The first engine and pump were commissioned and put on line in April 1987. By early summer all units were operating. From the outlet of the pumps, the water flows through an approximately 4.5 mile long canal and out into an area that is now known as the West Pond. The West Pond covers an estimated 500 square miles with a depth of 2.5 feet. This large area, combined with the shallow depth, provides for rapid evaporation of the water.

The engines were built at Ingersoll-Rand's Engine Process Compressor Division in Painted Post, New York. From Painted Post, the engines were transported to the I-R Services Division in Broken Arrow, Oklahoma. At the Services Division, the engines were mounted on custom fabricated skid packages then transported out to Hogup Ridge, Utah. The engines are model PKVSE, 16 cylinder, vee-style. The cylinder bore is 16.250 inches, stroke is 18 inches. All current Ingersoll-Rand engines are fueled with natural gas; the PKVSE is fuel injected by means of an individual poppet-style valve in each cylinder.

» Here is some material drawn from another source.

Computed values

Within HISS, the cubic TiRu₂Si(110) surface in Fm3̄m (14.7 Å thick film) (remark: doubtful: it includes the strain energy of another functional's geometry) is found to have a surface energy of 3.20 J/m². Within MS-PBEl, the (110) surface of TiIrZnGa in F-43m (10.8 Å film) (remark: doubtful: it includes the strain energy of another functional's geometry) is found to have a surface energy of 1.64 J/m². Within N12, the (010) surface of Mg2C3 in C2/m (9.3 Å film) is found to have a surface energy of 0.69 J/m². Within r2SCAN+D3(BJ)-ATM, the trigonal Zr₃MoAl₂N₂(112̄0) surface in P3m1 (7.9 Å thick film) is found to have a surface energy of 2.01 J/m². the trigonal HfNbCN(112̄0) surface in P3m1 (7.8 Å thick film) was studied in DFT-PBEsol, where its surface energy equals 3.27 J/m². Within BEEF-vdW, the monoclinic Pt₃Au₂Cu₄(100) surface in C2/m (8.0 Å thick film) (remark: doubtful: it includes the strain energy of another functional's geometry) is found to have a surface energy of 1.44 J/m². Within PBEsol+SOC, the tetragonal U₂Ru₂Sn(100) surface in P4/mbm (7.5 Å thick film) (remark: doubtful: it includes the strain energy of another functional's geometry) is found to have a surface energy of 1.86 J/m². Within SevenNet-l3i5 (machine-learned potential), the (110) surface of HfNi2Ga in Fm-3m (8.5 Å film) is found to have a surface energy of 1.32 J/m². the monoclinic Pd₅Al₆(110) surface in C2/m (11.0 Å thick film) was studied in DFT (r2SCAN), where its surface energy equals 1.67 J/m². Within hybrid DFT (HSE06), the tetragonal CaNi₄Sn₂(101) surface in I4/mcm (5.4 Å thick film) (remark: doubtful: it includes the strain energy of another functional's geometry) is found to have a surface energy of 1.31 J/m². The (110) surface of LuZn2 in Imma (7.3 Å film) was studied in DFT-PBEsol, where its surface energy equals 1.58 J/m². Within hybrid DFT (HSE06), the (010) surface of Ba4Sr3Ca2 in C2/m (10.0 Å film) (remark: doubtful: it includes the strain energy of another functional's geometry) is found to have a surface energy of 0.34 J/m². Within hybrid DFT (HSE06), the hexagonal CaY₃(112̄0) surface in P6̄m2 (7.2 Å thick film) (remark: doubtful: it includes the strain energy of another functional's geometry) is found to have a surface energy of 0.86 J/m². the tetragonal AuAlS₂(101) surface in P4₂/m (8.3 Å thick film) was studied in DFT (r2SCAN), where its surface energy equals 0.40 J/m². The (11-20) surface of Cd3Zn2S2Se3 in R3m (8.2 Å film) was studied in DFT (r2SCAN), where its surface energy equals 0.34 J/m². Within DFT (r2SCAN), the rhombohedral Sn₄GeTe₅(112̄0) surface in R3̄m (8.8 Å thick film) (remark: doubtful: it includes the strain energy of another functional's geometry) is found to have a surface energy of 0.21 J/m². Within DFT (LDA), the (10-10) surface of Ti5Si in R32 (4.3 Å film) (remark: doubtful: it includes the strain energy of another functional's geometry) is found to have a surface energy of 2.10 J/m². the orthorhombic RuN₂(100) surface in Pnnm (10.2 Å thick film) was studied in DFT-PBEsol, where its surface energy equals 2.55 J/m². Within PET-OMAD-S (machine-learned potential), the tetragonal Li₂SrGeS₄(100) surface in I4̄2m (6.5 Å thick film) is found to have a surface energy of 0.41 J/m². Within DFT (r2SCAN), the hexagonal SrRuGe₃(112̄0) surface in P6₃/mmc (12.3 Å thick film) is found to have a surface energy of 1.05 J/m². Within r2SCAN+rVV10, the (010) surface of CrPdAs in Pnma (5.7 Å film) is found to have a surface energy of 1.50 J/m². Within TM, the orthorhombic Ca₃Rh(100) surface in Pnma (7.6 Å thick film) (remark: doubtful: it includes the strain energy of another functional's geometry) is found to have a surface energy of 0.66 J/m². The (10-10) surface of TaNbW4 in P-3m1 (11.7 Å film) was studied in DFT-PBEsol, where its surface energy equals 3.67 J/m². the tetragonal In₄GaNAs₄(100) surface in I4̄ (9.1 Å thick film) was studied in PET-OMat-S (machine-learned potential), where its surface energy equals 0.70 J/m².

These engines are turbocharged with air only being admitted through the intake manifold. The PKVSE/KVSE series represent state-of-the-art technology in gas engine production because they incorporate lean-burn combustion for low NOx exhaust emissions. The lean-burn combustion makes use of a stratified charge, divided combustion chamber. A very lean air/fuel charge is admitted to the main combustion chamber while a rich air/fuel charge is admitted to a small precombustion chamber located adjacent to the main chamber. A conventional spark plug located in the precombustion chamber ignites the rich charge; this flame front then travels through a small passage and ignites the lean main chamber charge. Due to the excess air in the lean mixture, the peak combustion temperature is low (as compared to the peak temperature of stoichiometric combustion), which results in very low formations of NOx emissions. Another advantage of the pre-chamber is that the flame issuing from it provides multiple ignition points within the main chamber insuring reliable, stable ignition of the lean main charge. The effect of the multiple flame fronts actually results in an audible combustion knock similar to a diesel engine! This thorough combustion also contributes to low emissions of CO and reactive HC. These engines also feature microprocessor controlled turbocharger boost, ignition timing and air/fuel ratio.